Confusing text in the readme. Does it have dependencies or not?

3 comments

When the author says it “has no dependencies” they are referring to build time dependencies (i.e. development headers) and runtime library dependencies (dynamic libraries that will be linked and used at runtime).

In this case the function of the program is to hook a library function in `libpam` using eBPF so it has libpam as a “dependency” in roughly the same way that a program which converts wav to mp3 depends on “the input wav file”.

Given that this is a somewhat unusual way to depend on a `.so` file it’s reasonable for there to be some ambiguity in the language here.

I read this as, due to pamspy setting an eBPF probe, pamspy needs to know where libpam.so lives. Not that the pamspy needs libpam to be built
Exactly, we have to found the address to hook on the system, so we need the path of the currently use of libpam by other process
Oh, makes sense, thanks!
It is still quite confusing.

> built as a static binary without any dependencies

Static binaries are explicitly used for removing the need for specific dynamic runtime dependencies. It does not refer to build dependencies, which are not interesting here.

Based on the terms, I would except that libpam is included for the final binary.

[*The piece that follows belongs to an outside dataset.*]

{"material": "OsO₂ on β-Ga₂O₃(100)", "family": "contacts to zinc oxide and gallium oxide", "design": {"semiconductor": "beta-Ga2O3", "face": "(100)", "contact": "OsO2"}, "name": "OsO₂ on β-Ga₂O₃(100)", "semiconductor": "beta-Ga2O3", "semiconductor_face": "(100)", "contact": "OsO2", "contact_structure": "relaxed from COD 9007542", "contact_space_group": "P4_2/mnm", "spin": "none, so any magnetic order is left out", "terminating_element": null, "segregated_element": null, "method": "Periodic cells of alternating semiconductor and contact, each with two interfaces and its own orientation of the contact, which takes the strain. The learned potential PET-MAD chose each cell's endings and arrangement. The DFT code then relaxed all but the semiconductor's middle in r²SCAN (PAW, 480 eV). A barrier joins r²SCAN's Fermi level to the bulk's HSE06 band edges through the electrostatic potential in that middle. It and the interface energy are means of the cell's two interfaces. The interface energy is against the bulk semiconductor and the strained contact, whose strain energy is the learned potential's, at the chemical potentials given, which are in the middle of any range that is left free, and against the pure element for any added atoms. That with no reservoir has each cell at the potentials that favour it least, of those that the two crystals allow. A relaxation has settled once its forces are under 0.12 eV/Å and the next step promises under 0.03 eV, or once they are under 0.35 eV/Å and two steps have gained under 0.03 eV.", "check_against_measurements": {"summary": "This method failed its comparison with measurements on such contacts. Against published electron barriers of 28 contacts on ZnO and β-Ga₂O₃, it was 0.57 eV off (root mean square), and 0.28 eV too low on average. The difference between two contacts was 0.75 eV off, which is worse than the 0.25 eV of predicting none, as it makes barriers vary with the metal far more than measured ones do. Compounds and interface energies are unchecked. That comparison came before the search was made to favour stoichiometric faces, and a rerun of most of its cases was still worse than predicting none. The calculated gaps of ZnO and β-Ga₂O₃ are only 2.50 and 4.19 eV, against a measured 3.35 (as quoted in Allen's thesis, University of Canterbury, 2008) and 4.88 (as quoted by Mock et al., Physical Review B 96, 245205, 2017), so hole barriers are probably too low. So these values are this method's, and aren't known to be a real contact's.", "properties": {}}, "notes": ["every interface is clean and at 0 K; the search lets the outer 3 to 4 Å of each crystal mix, which for a reactive metal can take up most or all of the contact, as that may be only 11 Å thick", "the search is short and can miss the lowest arrangement, and the barriers have no image lowering or band bending", "the k-mesh is shifted to leave out the zone's centre, so states at a band's very edge aren't sampled; a negative barrier means that the Fermi level lies in the band, and its size is rough"], "caution": "Some of these results are doubtful; see the notes after them.", "electron_barrier_eV": 2.7, "hole_barrier_eV": 1.49, "hse06_band_gap_eV": 4.19, "interface_energy_J_per_m2": 0.69, "interface_energy_with_no_reservoir_J_per_m2": 1.64, "values_are": "means over the cells", "cells_without_a_result": 0, "barrier_standard_error_eV": 0.19, "barrier_standard_error_is": "from the 0.27 eV by which such a contact's cells usually scatter", "chemical_potentials_against_the_elements_eV": {"Ga": -4.04, "O": -0.79, "Os": -1.57}, "cells": [{"contact_face": "(101)", "contact_strains_percent": [5.8, 2.0], "area_angstrom2": 52.9, "formula": "Ga48O112Os16", "electron_barrier_eV": 2.7, "hole_barrier_eV": 1.48, "interface_energy_J_per_m2": 0.7, "k_mesh": [6, 4, 1], "largest_force_eV_per_angstrom": 0.06, "relaxation_settled": true, "thickest_mixed_layer_angstrom": 0.0, "contact_atoms": 56, "contact_atoms_over_3.6_angstrom_from_the_semiconductors": 40, "structure_from_the_learned_potential": {"lattice_angstrom": [[0.0, 5.808, 0.0], [-9.115, 0.0, 0.0], [-0.729, 0.767, 36.994]], "species": ["O", "O", "O", "O", "Os", "Os", "Os", "Os", "O", "O", "O", "O", "O", "O", "O", "O", "O", "Ga", "O", "O", "O", "O", "O", "Ga", "Ga", "Ga", "Ga", "Ga", "O", "O", "O", "O", "O", "O", "Ga", "Ga", "Ga", "Ga", "Ga", "Ga", "O", "O", "O", "O", "O", "O", "O", "O", "O", "O", "O", "O", "Ga", "Ga", "Ga", "Ga", "Ga", "Ga", "O", "O", "O", "O", "O", "O", "Ga", "Ga", "Ga", "Ga", "Ga", "Ga", "O", "O", "O", "O", "O", "O", "O", "O", "O", "O", "O", "O", "Ga", "Ga", "Ga", "Ga", "Ga", "Ga", "O", "O", "O", "O", "O", "O", "Ga", "Ga", "Ga", "Ga", "Ga", "Ga", "O", "O", "O", "O", "O", "O", "O", "O", "O", "O", "O", "O", "Ga", "Ga", "Ga", "Ga", "Ga", "Ga", "O", "O", "O", "O", "O", "O", "Ga", "Ga", "Ga", "Ga", "Ga", "O", "O", "O", "O", "O", "Ga", "O", "O", "O", "O", "O", "O", "O", "O", "O", "Os", "Os", "Os", "Os", "O", "O", "O", "O", "O", "O", "O", "O", "Os", "Os", "Os", "Os", "O", "O", "O", "O", "O", "O", "O", "O", "Os", "Os", "Os", "Os", "O", "O", "O", "O"], "cartesian_positions_angstrom": [[-7.326, 1.48, -15.546], [-6.993, 4.401, -15.552], [-2.75, 1.497, -15.519], [-2.412, 4.353, -15.503], [-3.76, 3.055, -14.633], [-8.317, 3.051, -14.632], [-5.978, 0.148, -14.626], [-1.42, 0.151, -14.6], [-4.98, 1.663, -14.19], [-4.766, 4.601, -14.185], [-0.205, 4.578, -14.145], [-0.417, 1.686, -14.133], [-7.192, 3.002, -13.348], [-7.057, 0.083, -13.314], [-2.496, 0.093, -13.285], [-2.829, 2.984, -13.165], [-4.576, 1.684, -10.989], [-3.03, 2.942, -10.825], [-4.577, 4.205, -10.966], [-1.488, 1.683, -10.946], [-1.488, 4.209, -10.926], [-7.604, 1.694, -10.914], [-7.606, 4.2, -10.889], [-6.085, 2.944, -10.703], [-0.002, 2.944, -10.66], [-4.557, 0.047, -10.097], [-1.514, 0.047, -10.06], [-7.595, 0.049, -10.049], [-3.046, 0.059, -9.024], [-6.063, 0.059, -9.012], [-0.0, 0.06, -8.992], [-3.039, 2.915, -8.867], [-6.076, 2.915, -8.802], [-9.114, 2.917, -8.772], [-4.538, 2.948, -7.82], [-1.545, 2.948, -7.806], [-7.587, 2.949, -7.772], [-3.042, 5.764, -7.068], [-6.068, 5.76, -7.064], [-0.005, 5.756, -7.057], [-4.55, 4.555, -6.942], [-1.53, 4.559, -6.94], [-7.589, 4.566, -6.928], [-4.55, 1.349, -6.862], [-1.532, 1.346, -6.859], [-7.59, 1.341, -6.85], [-3.039, 0.162, -5.032], [-0.003, 0.16, -5.036], [-6.07, 0.161, -5.034], [-3.038, 2.77, -4.931], [0.0, 2.77, -4.931], [-6.076, 2.77, -4.931], [-1.519, 1.561, -4.864], [-7.596, 1.561, -4.864], [-4.557, 1.561, -4.864], [-3.038, 4.38, -4.054], [0.0, 4.38, -4.054], [-6.076, 4.38, -4.054], [-1.519, 4.423, -3.02], [-7.596, 4.423, -3.02], [-4.557, 4.423, -3.02], [-1.519, 1.426, -2.931], [-7.596, 1.426, -2.931], [-4.557, 1.426, -2.931], [0.0, 1.469, -1.897], [-6.076, 1.469, -1.897], [-3.038, 1.469, -1.897], [-1.519, 4.288, -1.087], [-7.596, 4.288, -1.087], [-4.557, 4.288, -1.087], [0.0, 3.079, -1.02], [-6.076, 3.079, -1.02], [-3.038, 3.079, -1.02], [0.0, 5.69, -0.913], [-6.076, 5.69, -0.913], [-3.038, 5.69, -0.913], [-1.519, 4.504, 0.913], [-7.596, 4.504, 0.913], [-4.557, 4.504, 0.913], [-1.519, 1.308, 1.02], [-7.596, 1.308, 1.02], [-4.557, 1.308, 1.02], [0.0, 0.099, 1.087], [-6.076, 0.099, 1.087], [-3.038, 0.099, 1.087], [-1.519, 2.918, 1.897], [-7.596, 2.918, 1.897], [-4.557, 2.918, 1.897], [0.0, 2.961, 2.931], [-6.076, 2.961, 2.931], [-3.038, 2.961, 2.931], [0.0, 5.772, 3.02], [-6.076, 5.772, 3.02], [-3.038, 5.772, 3.02], [-7.596, 0.006, 4.054], [-4.557, 0.006, 4.054], [-1.519, 0.006, 4.054], [0.0, 2.826, 4.864], [-6.076, 2.826, 4.864], [-3.038, 2.826, 4.864], [-7.596, 1.616, 4.931], [-4.557, 1.616, 4.931], [-1.519, 1.616, 4.931], [-7.6, 4.226, 5.037], [-4.552, 4.226, 5.035], [-1.521, 4.225, 5.033], [-6.07, 3.047, 6.85], [-0.013, 3.04, 6.859], [-3.03, 3.037, 6.863], [-6.071, 5.628, 6.928], [-0.013, 5.636, 6.941], [-3.032, 5.64, 6.943], [-7.602, 4.44, 7.056], [-4.549, 4.435, 7.064], [-1.525, 4.43, 7.067], [-6.065, 1.439, 7.771], [-0.026, 1.44, 7.807], [-3.016, 1.44, 7.822], [-7.593, 1.469, 8.769], [-4.555, 1.471, 8.802], [-1.518, 1.471, 8.871], [-7.597, 4.326, 8.99], [-4.545, 4.327, 9.012], [-1.53, 4.328, 9.024], [-6.078, 4.338, 10.049], [-9.112, 4.339, 10.058], [-3.04, 4.339, 10.098], [-7.597, 1.443, 10.657], [-4.565, 1.442, 10.705], [-6.086, 0.187, 10.888], [-6.088, 2.692, 10.913], [-9.08, 0.175, 10.926], [-9.083, 2.704, 10.944], [-3.058, 0.179, 10.971], [-1.51, 1.442, 10.834], [-3.06, 2.703, 10.993], [-1.294, 1.409, 13.141], [-0.943, 4.296, 13.276], [-5.505, 4.31, 13.305], [-5.644, 1.388, 13.333], [-7.979, 2.704, 14.123], [-7.766, 5.617, 14.134], [-3.215, 5.601, 14.169], [-3.428, 2.733, 14.185], [-8.98, 4.243, 14.588], [-4.423, 4.252, 14.615], [-6.763, 1.342, 14.624], [-2.209, 1.344, 14.624], [-0.866, 0.041, 15.484], [-1.2, 2.891, 15.508], [-5.438, 5.803, 15.54], [-5.776, 2.907, 15.532], [-3.6, 4.329, 16.485], [-8.161, 4.325, 16.454], [-3.064, 1.411, 16.476], [-7.612, 1.42, 16.458], [-4.482, 0.196, 17.245], [-9.05, 0.192, 17.219], [-6.728, 3.097, 17.235], [-2.169, 3.091, 17.229], [-5.359, 1.879, 18.004], [-0.803, 1.87, 17.99], [-5.853, 4.777, 17.996], [-1.298, 4.777, 17.994], [-3.572, 0.384, 19.002], [-8.143, 0.379, 18.973], [-3.07, 3.286, 18.989], [-7.644, 3.284, 18.983], [-4.445, 2.073, 19.758], [-9.009, 2.058, 19.746], [-6.769, 4.969, 19.742], [-2.207, 4.968, 19.759], [-5.343, 3.749, 20.514], [-0.773, 3.734, 20.526], [-5.882, 0.836, 20.497], [-1.319, 0.831, 20.528]]}, "structure_relaxed_in_r2scan": {"lattice_angstrom": [[0.0, 5.808, 0.0], [-9.115, 0.0, 0.0], [-0.726, 0.79, 36.978]], "species": ["O", "O", "O", "O", "Os", "Os", "Os", "Os", "O", "O", "O", "O", "O", "O", "O", "O", "O", "Ga", "O", "O", "O", "O", "O", "Ga", "Ga", "Ga", "Ga", "Ga", "O", "O", "O", "O", "O", "O", "Ga", "Ga", "Ga", "Ga", "Ga", "Ga", "O", "O", "O", "O", "O", "O", "O", "O", "O", "O", "O", "O", "Ga", "Ga", "Ga", "Ga", "Ga", "Ga", "O", "O", "O", "O", "O", "O", "Ga", "Ga", "Ga", "Ga", "Ga", "Ga", "O", "O", "O", "O", "O", "O", "O", "O", "O", "O", "O", "O",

If libpam was compiled in, then this tool would do nothing. libpam is not a library for this tool, it's a target, like an input file. libpam is a library for the kernel of the target system. this tool hooks into it to do its work.
Exactly, it is the target. The later phrase pointed out in the original comment it to be some sort of dependency for runtime use, making the confusion. While it is not related to runtime code functionality at all.
The entire point of this program is that it hooks the func inside the libpam.so actively being used by the system for auth...
You could say libpam is the "target".

Like pointing a disassembler at a shared library, it's not needed to run the disassembler, it's the thing you're disassembling.